### [Work to complete]
What does the article below on AI teaching itself say to these questions? Mark your answers (a), (b) and (c).
(a) Which two institutions are named as being behind the new framework?
(b) Which technique has until now been the most common way to let an AI teach itself?
(c) In the rhombus example, what incorrect assumption might a standard model make?

### [Passage]
──────

AI Teaching Itself: New Framework Helps Multimodal Models Break Free from Human Supervision
In the world of artificial intelligence, a significant “data bottleneck” has long frustrated researchers. To teach Multimodal Large Language Models (MLLMs)—the AIs that can see and reason about images—to solve complex math or logic problems, humans usually have to painstakingly label thousands of examples or use even larger, more expensive “teacher” models to grade them.
However, a team of researchers from institutions including OPPO AI Center and Tsinghua University has unveiled a new training framework that allows AI to improve its own reasoning without any human-annotated answers or external help. Published in a recent paper, the method, called “Unsupervised Self-Evolution,” allows models to effectively “fact-check” their own logic, leading to massive performance gains on complex benchmarks.
The Problem with “Majority Rule”
Until now, the most common way to let an AI teach itself was through a technique called “majority voting.” If you ask a model a difficult geometry question ten times, and it gives the same answer eight times, the system assumes that answer is correct and trains itself to favor it.
The problem, the researchers point out, is that AI models can be confidently wrong. If a model has a systematic bias, majority voting simply reinforces its mistakes, leading to a “collapse” where the model becomes more certain of its errors.
For example, imagine asking an AI to calculate an angle in a rhombus. A standard model might repeatedly use the wrong formula—perhaps incorrectly assuming the diagonals are equal—and reach the same wrong answer multiple times. Under old self-training methods, the model would “learn” this incorrect shortcut simply because it was consistent.
The “Actor” and the “Judge”
The new framework solves this by splitting the AI’s personality into two roles: an Actor and a Judge.

──────

### [Source material]

With r²SCAN, we obtain for substitutional Pt on the Au site in Au4 Ca1 Cd2 [I4/mmm] (site fraction 1/16) a density of states within about 0.4 eV of the Fermi level of 0.281 states/eV per atom.

Calculations on V3C2 [R-3c] with LDA yield a density of states within about 0.4 eV of the Fermi level of 0.586 states/eV per atom.

With HSE06, we obtain for Fe2 O9 Sn1 Sr3 [P3̄m1] a density of states within about 0.4 eV of the Fermi level of 0.053 states/eV per atom, a spin polarisation near the Fermi level of 93.38 % and a largest spin moment on one atom of 3.650 μB.

Calculations on a neutral Pt antisite on the Si site (4-fold site) in Ni1 Pt4 Si3 Sr2 [P4̄m2] (supercell size: 30 atoms) with r²SCAN yield a density of states within about 0.4 eV of the Fermi level of 0.562 states/eV per atom.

Simulation summary

| Formula | Space group | System | Theory | Result |
|---|---|---|---|---|
| (111)-oriented vacancy-ordered double perovskite cesium hexachlorohafnate surface | - | 5.9 Å film | PBEsol | electron affinity 2.59 eV |
| SnSi3O8 | Cmmm | B substituting for Si (site 1 of 2), 1 in 6 | LDA | length of lattice vector a 6.013 Å; cell length b 6.173 Å; c-axis lattice parameter 5.721 Å; average distance from the impurity site to the 6 nearest atoms 1.965 Å; relative variation of the volume per atom 1.629 % |
| orthorhombic SnGe2SiO8 | Pmmm, No. 47 | neutral Sn antisite on the Ge site (site 2 of 2), 36-atom cell, from the pure elements | MACE-MPA-0 (machine-learned potential) | E_form 0.68 eV |
| BiRb3 | - | (0001) thin film, about 12 Å thick | LDA | ionization energy 2.41 eV |
| orthorhombic FeB (iron monoboride) | Pnma, No. 62 | (001) surface plane, 4.0 Å film | PBEsol | total magnetic moment per atom 0.98 μB/atom |
| Co | Fm-3m | Mn substituting for Co, 1 in 27 | PBEsol | density of electronic states g(E) within roughly 0.4 eV on either side of the Fermi level 1.196 states/eV per atom; near-EF spin polarization -51.32 %; net spin magnetisation per cell 44.9 μ_B; highest spin magnetic moment among all atomic sites 2.760 μ_B |
| trigonal Si3CGe2 | P3m1, No. 156 | Ga incorporated on the Si sublattice (next to 1 C), 1 in 12 | GFN1-xTB (tight binding) | density of electronic states g(E) within roughly 0.4 eV on either side of the Fermi level 0.159 states/eV per atom |
| orthorhombic NbTiSrBaO6 | Pmmm, No. 47 | - | PBEsol | computed energy band gap 0.00 eV |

──────

### [Answer below]
(a) OPPO AI Center and Tsinghua University.
(b) Majority voting.
(c) That the diagonals are equal.